■ **BRIEF**
Write out every line below that contains "axis".

[Stored data]
------------------------------

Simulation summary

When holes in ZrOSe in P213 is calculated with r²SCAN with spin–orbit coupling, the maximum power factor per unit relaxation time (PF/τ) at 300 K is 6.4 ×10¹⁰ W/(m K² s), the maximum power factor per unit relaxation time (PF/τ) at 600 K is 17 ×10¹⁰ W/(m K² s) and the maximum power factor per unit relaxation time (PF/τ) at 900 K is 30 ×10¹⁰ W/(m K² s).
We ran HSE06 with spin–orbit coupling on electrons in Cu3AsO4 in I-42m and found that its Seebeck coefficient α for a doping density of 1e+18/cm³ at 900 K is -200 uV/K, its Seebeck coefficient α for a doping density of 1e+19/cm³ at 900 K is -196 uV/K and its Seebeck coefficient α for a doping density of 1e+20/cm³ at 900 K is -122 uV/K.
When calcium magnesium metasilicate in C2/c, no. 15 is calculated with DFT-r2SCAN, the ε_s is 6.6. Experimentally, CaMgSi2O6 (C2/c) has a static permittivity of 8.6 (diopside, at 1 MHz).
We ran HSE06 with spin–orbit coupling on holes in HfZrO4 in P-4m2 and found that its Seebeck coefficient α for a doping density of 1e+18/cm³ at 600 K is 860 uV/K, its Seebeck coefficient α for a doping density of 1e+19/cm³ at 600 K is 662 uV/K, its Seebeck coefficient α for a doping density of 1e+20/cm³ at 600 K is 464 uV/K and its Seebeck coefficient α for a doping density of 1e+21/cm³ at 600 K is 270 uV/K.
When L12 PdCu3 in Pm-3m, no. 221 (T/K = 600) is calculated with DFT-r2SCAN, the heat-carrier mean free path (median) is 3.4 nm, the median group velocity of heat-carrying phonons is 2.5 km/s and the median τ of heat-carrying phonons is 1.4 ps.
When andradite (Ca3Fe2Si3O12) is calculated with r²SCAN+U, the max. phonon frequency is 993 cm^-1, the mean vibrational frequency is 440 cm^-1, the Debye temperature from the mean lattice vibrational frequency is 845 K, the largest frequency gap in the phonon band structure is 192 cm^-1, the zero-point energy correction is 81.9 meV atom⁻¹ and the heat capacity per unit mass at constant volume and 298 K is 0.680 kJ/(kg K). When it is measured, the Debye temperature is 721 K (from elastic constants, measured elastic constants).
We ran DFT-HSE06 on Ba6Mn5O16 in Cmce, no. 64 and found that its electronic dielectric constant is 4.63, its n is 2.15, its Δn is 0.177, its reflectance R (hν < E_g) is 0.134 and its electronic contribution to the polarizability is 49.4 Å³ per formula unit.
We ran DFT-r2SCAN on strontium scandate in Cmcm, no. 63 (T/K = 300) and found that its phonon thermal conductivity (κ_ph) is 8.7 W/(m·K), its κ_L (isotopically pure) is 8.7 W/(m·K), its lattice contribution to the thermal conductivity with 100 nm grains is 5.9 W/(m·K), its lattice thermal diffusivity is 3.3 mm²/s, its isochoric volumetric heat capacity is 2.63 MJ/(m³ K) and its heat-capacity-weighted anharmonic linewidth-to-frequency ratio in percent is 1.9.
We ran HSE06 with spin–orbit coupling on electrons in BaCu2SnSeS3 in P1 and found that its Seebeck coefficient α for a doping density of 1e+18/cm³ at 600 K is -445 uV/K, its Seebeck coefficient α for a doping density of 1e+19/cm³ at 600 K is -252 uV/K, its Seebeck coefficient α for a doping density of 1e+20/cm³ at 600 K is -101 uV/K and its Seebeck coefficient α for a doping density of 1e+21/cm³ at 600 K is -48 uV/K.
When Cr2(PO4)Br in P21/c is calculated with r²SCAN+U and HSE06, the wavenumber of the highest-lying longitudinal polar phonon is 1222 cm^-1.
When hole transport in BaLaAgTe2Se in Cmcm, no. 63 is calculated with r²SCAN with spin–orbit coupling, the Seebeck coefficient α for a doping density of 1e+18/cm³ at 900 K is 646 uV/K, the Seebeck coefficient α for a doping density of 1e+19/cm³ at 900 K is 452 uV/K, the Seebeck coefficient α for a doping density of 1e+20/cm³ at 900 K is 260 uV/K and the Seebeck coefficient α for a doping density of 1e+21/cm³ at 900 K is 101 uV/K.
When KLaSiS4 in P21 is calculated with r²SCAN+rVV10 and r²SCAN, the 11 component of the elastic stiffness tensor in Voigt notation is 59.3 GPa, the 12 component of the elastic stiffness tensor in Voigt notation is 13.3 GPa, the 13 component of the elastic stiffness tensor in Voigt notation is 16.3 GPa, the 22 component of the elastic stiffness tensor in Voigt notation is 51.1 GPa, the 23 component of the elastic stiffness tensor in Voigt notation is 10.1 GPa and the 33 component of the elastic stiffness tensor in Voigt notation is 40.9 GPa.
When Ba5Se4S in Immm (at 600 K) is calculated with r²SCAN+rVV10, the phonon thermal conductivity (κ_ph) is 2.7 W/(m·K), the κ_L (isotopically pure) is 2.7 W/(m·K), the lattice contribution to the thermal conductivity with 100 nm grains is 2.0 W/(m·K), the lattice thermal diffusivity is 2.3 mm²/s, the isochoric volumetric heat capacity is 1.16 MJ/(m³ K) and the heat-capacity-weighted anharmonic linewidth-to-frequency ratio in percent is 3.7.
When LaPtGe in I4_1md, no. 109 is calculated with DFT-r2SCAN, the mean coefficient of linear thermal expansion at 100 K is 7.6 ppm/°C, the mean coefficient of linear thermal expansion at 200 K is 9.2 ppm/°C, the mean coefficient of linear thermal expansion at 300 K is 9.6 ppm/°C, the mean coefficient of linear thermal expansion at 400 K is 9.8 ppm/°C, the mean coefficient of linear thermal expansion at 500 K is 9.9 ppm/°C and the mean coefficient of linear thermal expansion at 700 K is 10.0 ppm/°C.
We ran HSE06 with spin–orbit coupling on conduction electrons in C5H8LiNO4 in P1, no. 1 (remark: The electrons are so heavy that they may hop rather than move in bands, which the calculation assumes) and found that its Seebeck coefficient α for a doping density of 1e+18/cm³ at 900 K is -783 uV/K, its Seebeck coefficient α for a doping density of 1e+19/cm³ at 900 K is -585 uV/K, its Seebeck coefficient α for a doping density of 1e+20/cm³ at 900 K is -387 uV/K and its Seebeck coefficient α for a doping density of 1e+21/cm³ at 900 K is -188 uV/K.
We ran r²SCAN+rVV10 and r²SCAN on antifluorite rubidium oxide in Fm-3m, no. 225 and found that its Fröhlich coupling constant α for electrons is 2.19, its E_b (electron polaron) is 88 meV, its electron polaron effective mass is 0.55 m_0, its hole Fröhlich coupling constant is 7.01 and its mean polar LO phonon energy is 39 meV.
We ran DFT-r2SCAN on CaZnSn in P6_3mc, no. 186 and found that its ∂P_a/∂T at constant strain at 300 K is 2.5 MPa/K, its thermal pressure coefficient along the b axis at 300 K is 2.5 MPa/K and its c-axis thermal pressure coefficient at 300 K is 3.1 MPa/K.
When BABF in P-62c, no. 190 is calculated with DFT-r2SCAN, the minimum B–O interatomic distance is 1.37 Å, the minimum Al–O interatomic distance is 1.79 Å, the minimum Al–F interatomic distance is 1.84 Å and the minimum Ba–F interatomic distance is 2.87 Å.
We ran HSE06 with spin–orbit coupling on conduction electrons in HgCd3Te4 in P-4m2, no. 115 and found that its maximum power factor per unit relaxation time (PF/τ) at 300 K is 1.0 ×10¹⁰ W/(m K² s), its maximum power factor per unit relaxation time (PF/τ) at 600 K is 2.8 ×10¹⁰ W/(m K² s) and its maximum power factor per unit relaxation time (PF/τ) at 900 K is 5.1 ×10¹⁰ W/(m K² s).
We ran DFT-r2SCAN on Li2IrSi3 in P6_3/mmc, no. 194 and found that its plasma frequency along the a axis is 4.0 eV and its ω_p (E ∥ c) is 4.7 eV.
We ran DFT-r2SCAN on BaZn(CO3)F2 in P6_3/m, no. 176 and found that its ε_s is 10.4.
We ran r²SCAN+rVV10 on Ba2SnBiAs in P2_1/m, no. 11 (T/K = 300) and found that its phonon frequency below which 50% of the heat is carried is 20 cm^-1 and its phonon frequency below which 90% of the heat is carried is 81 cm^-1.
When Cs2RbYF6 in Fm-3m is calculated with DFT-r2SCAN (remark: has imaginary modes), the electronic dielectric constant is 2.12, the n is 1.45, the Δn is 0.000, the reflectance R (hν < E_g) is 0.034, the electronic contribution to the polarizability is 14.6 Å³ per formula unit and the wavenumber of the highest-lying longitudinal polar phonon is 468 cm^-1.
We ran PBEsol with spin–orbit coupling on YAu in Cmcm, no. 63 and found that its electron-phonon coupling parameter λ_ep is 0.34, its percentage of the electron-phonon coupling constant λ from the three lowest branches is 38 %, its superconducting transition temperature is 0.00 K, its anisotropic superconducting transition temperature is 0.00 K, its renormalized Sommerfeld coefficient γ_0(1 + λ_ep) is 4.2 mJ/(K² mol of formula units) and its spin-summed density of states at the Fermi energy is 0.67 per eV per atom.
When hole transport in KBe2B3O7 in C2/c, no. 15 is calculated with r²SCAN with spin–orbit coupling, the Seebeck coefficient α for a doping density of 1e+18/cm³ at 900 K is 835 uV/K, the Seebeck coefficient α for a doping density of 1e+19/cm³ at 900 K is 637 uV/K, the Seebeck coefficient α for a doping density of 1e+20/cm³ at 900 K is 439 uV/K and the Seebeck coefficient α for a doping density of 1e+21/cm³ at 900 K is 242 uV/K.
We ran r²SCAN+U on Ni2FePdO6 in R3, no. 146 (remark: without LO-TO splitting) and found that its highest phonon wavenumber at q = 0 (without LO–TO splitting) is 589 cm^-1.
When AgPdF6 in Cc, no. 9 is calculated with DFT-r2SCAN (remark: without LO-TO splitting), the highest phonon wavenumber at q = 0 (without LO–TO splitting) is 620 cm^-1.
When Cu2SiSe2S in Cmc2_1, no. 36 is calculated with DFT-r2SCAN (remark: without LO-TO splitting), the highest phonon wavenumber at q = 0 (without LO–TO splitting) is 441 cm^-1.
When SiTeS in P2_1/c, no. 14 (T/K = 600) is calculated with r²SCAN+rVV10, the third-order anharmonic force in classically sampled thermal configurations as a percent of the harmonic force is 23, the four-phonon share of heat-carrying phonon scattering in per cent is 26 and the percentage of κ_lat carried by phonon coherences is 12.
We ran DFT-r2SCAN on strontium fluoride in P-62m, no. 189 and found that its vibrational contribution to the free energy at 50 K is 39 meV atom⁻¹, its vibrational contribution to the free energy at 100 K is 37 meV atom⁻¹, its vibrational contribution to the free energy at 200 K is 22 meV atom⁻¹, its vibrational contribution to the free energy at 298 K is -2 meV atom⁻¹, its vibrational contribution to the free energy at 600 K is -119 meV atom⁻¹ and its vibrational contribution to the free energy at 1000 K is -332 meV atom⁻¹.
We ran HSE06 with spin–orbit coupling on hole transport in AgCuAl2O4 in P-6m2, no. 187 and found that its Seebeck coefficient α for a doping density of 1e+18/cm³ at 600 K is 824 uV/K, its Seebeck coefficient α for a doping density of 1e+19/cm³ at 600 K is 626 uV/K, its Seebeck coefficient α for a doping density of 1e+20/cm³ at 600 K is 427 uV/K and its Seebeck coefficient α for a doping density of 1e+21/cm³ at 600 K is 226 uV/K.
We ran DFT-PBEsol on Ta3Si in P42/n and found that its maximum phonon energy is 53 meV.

------------------------------

■ **RESPONSE**
We ran DFT-r2SCAN on CaZnSn in P6_3mc, no. 186 and found that its ∂P_a/∂T at constant strain at 300 K is 2.5 MPa/K, its thermal pressure coefficient along the b axis at 300 K is 2.5 MPa/K and its c-axis thermal pressure coefficient at 300 K is 3.1 MPa/K.
We ran DFT-r2SCAN on Li2IrSi3 in P6_3/mmc, no. 194 and found that its plasma frequency along the a axis is 4.0 eV and its ω_p (E ∥ c) is 4.7 eV.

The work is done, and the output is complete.